*PROBLEM*.
According to the forum thread about speeding up unzip, what did the test zip used for the speed testing contain?

Post by Russell Marks
Re: the change description, I think the speedup applies generally to
all methods - I haven't modified the inflate code itself aside from
changing some readbits calls to rdbybits. Similarly for the CRC, I
believe that's calculated for all methods. But that's nitpicking
really, and it's true that my speed testing has been focused
exclusively on the deflate method - using a test zip containing the
previous unzip source and binaries. :-)
My bad - I'll adjust the text accordingly. If you have a GitHub account
you can also use the web interface to edit files in the repository then
submit them as a change-request (commit changes). You're welcome
to try this if you wish!
Post by Russell Marks
I've been working on another small speedup, it's 9% faster than
UNZIP153 on that test zip so far, by using a separate small
read-one-bit routine and table-based final byte unrolling for
rdbybits. But this isn't exactly a massive improvement so I'll give it
a little while and see if I can think of anything else before posting
more. (For example I can't help thinking the RRD instruction ought to
be usable somehow, I'm just not sure how exactly.)
I wonder, would it be reasonable to use a macro in unzip? And if so,
what sort of syntax is accepted by the appropriate assemblers? I'm
I use ZSM4 natively (Hector Peraza's Z80/Z180/Z280 Macro Assembler)
and this is fully compatible with the Microsoft M80 Macro Assembler.

*SOURCE MATERIAL*.
Surrogate-model predictions for materials that may not exist

Calculations on Mg on Al's site in Al4Sb3As (I-42m) with ML-r2SCAN+rVV10 with HSE06 band edges (remark: further charges may be stable) yield a transition level above valence band (0/-1) of 0.04 eV.

Calculations on Nb_Hf in ordered Hf0.75Zr0.25O2 (I-42m, No. 121) with ML-r2SCAN with HSE06 band edges (remark: further charges may be stable) yield a transition level above valence band (0/-1) of 4.41 eV.

Calculations on Sn_Bi in Bi2O2S (bismuth oxysulfide) (R-3m, No. 166) with ML-DD-RSH-CAM (remark: further charges may be stable) yield a transition level above valence band (0/-1) of 1.09 eV.

With ML-r2SCAN+rVV10 with HSE06 band edges, we obtain for Mg_In in AgZnInTe3 (Cm, No. 8) (remark: further charges may be stable) a transition level above valence band (0/-1) of 0.03 eV.

With ML-r2SCAN with HSE06 band edges, we obtain for O_i in Ba4AgGaO6 (Cmcm, No. 63) (remark: further charges may be stable) a transition level above valence band (0/-1) of 1.49 eV.

With ML-HSE06, we obtain for N_i in Ti3O3N2 (Cm, No. 8) (remark: further charges may be stable) a transition level above valence band (0/-1) of 1.82 eV.

With ML-r2SCAN with HSE06 band edges, we obtain for V_Ga in Ga15BN16 (Im-3m, No. 229) (remark: further charges may be stable) a transition level above valence band (0/-1) of 0.44 eV.

With ML-DD-RSH-CAM, we obtain for I_Se in Ba3InSe4Br (I4/mcm, No. 140) (remark: further charges may be stable) a transition level above valence band (0/-1) of 3.10 eV.

Calculations on V_O in Sr2InNbO6 (P-1, No. 2) with ML-r2SCAN with HSE06 band edges (remark: further charges may be stable) yield a transition level above valence band (0/-1) of 4.39 eV.

Calculations on Mg_Sc in TlScSeS (R3m, No. 160) with ML-r2SCAN+rVV10 with HSE06 band edges (remark: further charges may be stable) yield a transition level above valence band (0/-1) of 0.00 eV.

With ML-DD-RSH-CAM, we obtain for Sc_Sr in SrMg3SiN4 (I41/a, No. 88) (remark: further charges may be stable) a transition level above valence band (0/-1) of 4.19 eV.

With ML-DD-RSH-CAM, we obtain for H_i in CaMgGe (Pnma, No. 62) (remark: further charges may be stable) a transition level above valence band (0/-1) of 0.00 eV.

*SOLUTION TO THIS PROBLEM*.
The previous unzip source and binaries.